ASSIGNMENT: In the entries below, the line with "E_Hill: 7.58 GPa" marks the start. Return it and every following line exactly, ending with the last.

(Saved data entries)
════════

Simulation summary

Formula, Space group, Case, Functional, Remark, Result
bare TiN(100) slab, -, "reaction [C5H4N]* + Mo(NtBu)2(NMe2)2 → NMe2* + [C5H4N]Mo(NtBu)2(NMe2)* (Mo(NtBu)2(NMe2)2 = bis(tert-butylimido)bis(dimethylamido)molybdenum) at a full inhibitor layer of pyridine (bound by pyridine → C5H4N* + ½ H2; 4.5 per nm²), 1.78 nm² cell", r2SCAN+rVV10, "not checked against measurements; from a constrained structure, not a true saddle", transition-state energy relative to the separated reactants 4.47 eV; activation barrier relative to the adsorbed state 5.18 eV
[1-100](1 1 -2 10) STGB of hcp Ru, -, -, RPBE, the same calculation in r2SCAN missed its lab check, interfacial energy of the grain boundary 1.916 J m⁻²
trisilylamine adsorbed on bare Cu(111), -, "coverage 1.14 per nm², intact", r2SCAN+rVV10, -, "substrate deformation energy E_def,sub 0.12 eV; ΔE_def of the adsorbate 2.06 eV; interaction energy (E_int) of the distorted fragments, adsorbate and surface -3.49 eV; ΔE_c,nl on adsorption (nonlocal dispersion term) -0.69 eV"
polar orthorhombic (Pca21) ZrO2 with Ca on 3.12% of the cation sites and compensating vacancies on 1.56% of the O sites, -, "(001) film at -1% biaxial strain, one quasi-random Zr31CaO63 cell, uniform polarization reversal with oxygen crossing the cation planes, through Pbcm", r²SCAN, not checked against measurements, "activation barrier for ferroelectric switching 141.5 meV per formula unit; ΔE between final and initial polarization states, E_final − E_initial, with dopants kept on their original sites -0.1 meV per formula unit; P_s = ΔP/2 along the c axis 65.5 μC cm⁻²"
heavily Zr-doped In2O3 (Ia-3) with 3.12% substitution on the In sublattice (9.5×10²⁰ cm⁻³), -, "periodic array of neutral dopants, site beside 6 O, at the undoped r2SCAN lattice, site symmetry 2, no spin-orbit coupling", TASK on r2SCAN geometries, "not checked against measurements; another form is close in energy, and other methods may prefer it", E_F − E_CBM of the pure host at equal electron concentration with a homogeneous compensating background charge 1.119 eV
polar orthorhombic (Pca21) HfO2 with Sc on 18.8% of the cation sites and compensating vacancies on 4.69% of the O sites, -, "stress-free, one quasi-random Hf26Sc6O61 cell, single domain, axis 1 the long one and 3 along the polarization as counted from fluorite", r²SCAN, not checked against measurements; the polar phase is strongly distorted; a more distorted form of the stress-free polar phase is lower, stress-form piezoelectric constant (e31) -0.01 C m⁻²; stress-form piezoelectric constant (e32) -0.79 C m⁻²; stress-form piezoelectric constant (e15) 0.06 C m⁻²; stress-form piezoelectric constant (e24) 0.82 C m⁻²
TiI4 on an amorphous Al2O3 film surface with [OH] = 7.2 nm⁻², -, "coverage 0.90 per nm², intact", r2SCAN+rVV10, "partly dissociated, with a bond stretched by over 18%; one small patch, and a learned potential made the glass; the surface is metastable, as it has a lower form; a bond of the surface opens", "shortest adsorbate–surface Ti–O distance 1.97 angstrom; shortest O-H···I hydrogen bond length, from surface H to acceptor I 2.32 angstrom; largest adsorption-induced change in I-Ti bond length 0.460 angstrom"
an isolated pair of neutral Se and Tl atoms, -, "lowest electronic state found, head-on collision, by centre-of-mass energy", scalar-relativistic Hartree-Fock, not checked against measurements, closest-approach distance at 300 eV 0.950 angstrom; closest-approach distance at 1000 eV 0.703 angstrom; closest-approach distance at 3000 eV 0.514 angstrom
Mo4P3, Pnma, -, rev-vdW-DF2, -, minimum Mo-Mo distance 2.821 angstrom; shortest Mo-P interatomic distance 2.381 angstrom; minimum P-P distance 3.131 angstrom
an O vacancy near the interface of amorphous SiO2 on monolayer MoS2, -, "1.8 Å into the amorphous SiO2 from interface 1, at a site bonded to 2 Si", HISS, one site in one model; includes a wider rearrangement of the stack; not converged with the cell's size; the same calculation in HSE06 missed its lab check, thermodynamic charge transition level ε(+2/0) relative to the valence band maximum of monolayer MoS2 0.37 eV
"H/Si(100)-(2×1) (1 ML, one H per dimer atom)", -, "surface Si atom (bonded to 3 Si, and to O of the adsorbate; level with the adsorbate-free surface's top heavy atom) beside reacted HCHO (turned into CH3O (with H from the slab, on Si)), coverage 0.85 per nm²", HSE06 ΔSCF on r2SCAN+rVV10 geometries, other products may be lower, "Si 2p3/2 core-level binding energy (CLBE, from the surface's pre-adsorption vacuum level, aligned to one measured peak) 104.74 eV; Si 2p3/2 BE shift from the substrate signal 0.83 eV"
gas-phase dissociation SnMe3(NHtBu) → SnMe2(NHtBu) + CH3, -, -, ωB97M-V//ωB97X-D3(BJ), not checked against measurements, dissociation energy at 0 K 2.88 eV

Ti2WAl5 (P4/mmm)
functional: DFT (PBE)
N(E) within ~0.2 eV of EF: 0.521 states/eV per atom

fluorite-type scandium dihydride (Fm-3m)
functional: DFT (PBEsol)
N(E) within ~0.2 eV of EF: 0.233 states/eV per atom
mean carrier speed at the Fermi energy: 5.660 10⁵ m/s
modulus of rigidity (Hill average): 66.35 GPa
E_Hill: 163.9 GPa
single-crystal elastic constant C11: 167.8 GPa
single-crystal elastic constant C12: 70.67 GPa

LaAuGe (P6_3mc), +0.75% biaxial strain parallel to (0001)
functional: r2SCAN+SOC
remark: doubtful
N(E) within ~0.2 eV of EF: 0.177 states/eV per atom

fluorite-type AuGa2, +2.4% strain along [001], no Poisson relaxation
functional: DFT (r2SCAN)
N(E) within ~0.2 eV of EF: 0.299 states/eV per atom
mean carrier speed at the Fermi energy: 11.58 10⁵ m/s
directionally averaged bare plasma frequency: 7.707 eV
Drude ħω_p (ab-plane component): 7.618 eV
Drude plasma frequency for light polarized along c: 7.883 eV
mean ρ0 × λ over crystal directions: 10.39 10⁻¹⁶ Ω m²

NaZnSb (P4/nmm), +2% biaxial strain in the (001) plane, other dimensions held
functional: DFT (PBEsol)
N(E) within ~0.2 eV of EF: 0.131 states/eV per atom
directionally averaged bare plasma frequency: 1.883 eV
Drude ħω_p (ab-plane component): 2.272 eV
Drude plasma frequency for light polarized along c: 0.561 eV
mean ρ0 × λ over crystal directions: 73.83 10⁻¹⁶ Ω m²
in-plane ρλ product: 52.95 10⁻¹⁶ Ω m²

TiCu (P3m1)
functional: DFT (r2SCAN)
N(E) within ~0.2 eV of EF: 0.842 states/eV per atom
mean carrier speed at the Fermi energy: 2.078 10⁵ m/s
single-crystal elastic constant C11: 110.6 GPa
single-crystal elastic constant C12: 108.0 GPa
single-crystal elastic constant C13: 106.1 GPa
single-crystal elastic constant C33: 214.2 GPa

ZrHfC2 (P-6m2)
functional: DFT (PBEsol)
N(E) within ~0.2 eV of EF: 0.095 states/eV per atom

Mo (molybdenum)
functional: DFT (PBE)
N(E) within ~0.2 eV of EF: 0.633 states/eV per atom
mean carrier speed at the Fermi energy: 7.740 10⁵ m/s
modulus of rigidity (Hill average): 117.5 GPa
E_Hill: 306.5 GPa
single-crystal elastic constant C11: 460.5 GPa
single-crystal elastic constant C12: 161.6 GPa
expt.: shear modulus 120 GPa (polycrystal, arc-cast), Young's modulus 329 GPa (wire), C11 463.7 GPa (single crystal, 273 K), C12 176 GPa (bcc)

A15 Ta3Si (Pm-3n)
functional: DFT (r2SCAN)
N(E) within ~0.2 eV of EF: 1.012 states/eV per atom

B2 cobalt aluminide, +1.6% biaxial strain parallel to (001)
functional: DFT (LDA)
N(E) within ~0.2 eV of EF: 0.470 states/eV per atom
mean carrier speed at the Fermi energy: 3.121 10⁵ m/s
directionally averaged bare plasma frequency: 4.080 eV
Drude ħω_p (ab-plane component): 4.153 eV
Drude plasma frequency for light polarized along c: 3.928 eV
mean ρ0 × λ over crystal directions: 15.98 10⁻¹⁶ Ω m²

AlB2-type yttrium diboride, external pressure of 8 GPa
functional: DFT (PBEsol)
N(E) within ~0.2 eV of EF: 0.338 states/eV per atom
mean carrier speed at the Fermi energy: 5.870 10⁵ m/s
modulus of rigidity (Hill average): 177.4 GPa
E_Hill: 411.9 GPa
single-crystal elastic constant C11: 429.1 GPa
single-crystal elastic constant C12: 58.87 GPa

In (I4/mmm)
functional: DFT (r2SCAN)
N(E) within ~0.2 eV of EF: 0.413 states/eV per atom
mean carrier speed at the Fermi energy: 16.00 10⁵ m/s
single-crystal elastic constant C11: 47.86 GPa
single-crystal elastic constant C12: 39.05 GPa
single-crystal elastic constant C13: 39.20 GPa
single-crystal elastic constant C33: 47.68 GPa
expt.: C11 44.5 GPa (single crystal, 293 K), C12 39.5 GPa (single crystal, 293 K), C13 41.5 GPa (tetragonal, single crystal), C33 45.15 GPa (bct, single crystal, 300 K)

ε-TiH2 (I4/mmm)
functional: RPBE
N(E) within ~0.2 eV of EF: 0.440 states/eV per atom
mean carrier speed at the Fermi energy: 2.241 10⁵ m/s
directionally averaged bare plasma frequency: 2.981 eV
Drude ħω_p (ab-plane component): 2.933 eV
Drude plasma frequency for light polarized along c: 3.076 eV
mean ρ0 × λ over crystal directions: 15.38 10⁻¹⁶ Ω m²

B1 scandium nitride, -3.6% biaxial strain parallel to (001)
functional: DFT (PBEsol)
N(E) within ~0.2 eV of EF: 0.037 states/eV per atom
E_strain: 49.89 meV per atom
avg. in-plane stress (+ = tension): -21.77 GPa

Li (Im-3m), -4.5% biaxial strain in the (001) plane, other dimensions held
functional: WC
N(E) within ~0.2 eV of EF: 0.466 states/eV per atom
mean carrier speed at the Fermi energy: 8.372 10⁵ m/s
directionally averaged bare plasma frequency: 6.971 eV
Drude ħω_p (ab-plane component): 6.987 eV
Drude plasma frequency for light polarized along c: 6.940 eV
mean ρ0 × λ over crystal directions: 8.817 10⁻¹⁶ Ω m²
expt.: unstrained Li (Im-3m): plasma energy 6.4 eV (by fitting optical data), plasma energy 6.4 eV (Drude fit to optical data)

bcc sodium
functional: DFT (PBEsol)
N(E) within ~0.2 eV of EF: 0.466 states/eV per atom
mean carrier speed at the Fermi energy: 10.47 10⁵ m/s
modulus of rigidity (Hill average): 2.83 GPa
E_Hill: 7.58 GPa
single-crystal elastic constant C11: 8.87 GPa
single-crystal elastic constant C12: 7.42 GPa
expt.: shear modulus 2.53 GPa, Young's modulus 6.8 GPa (bcc), C11 7 GPa (bcc, single crystal, 298 K), C12 6.1 GPa (bcc, single crystal, 298 K)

════════

WRITTEN ANSWER:
E_Hill: 7.58 GPa
single-crystal elastic constant C11: 8.87 GPa
single-crystal elastic constant C12: 7.42 GPa
expt.: shear modulus 2.53 GPa, Young's modulus 6.8 GPa (bcc), C11 7 GPa (bcc, single crystal, 298 K), C12 6.1 GPa (bcc, single crystal, 298 K)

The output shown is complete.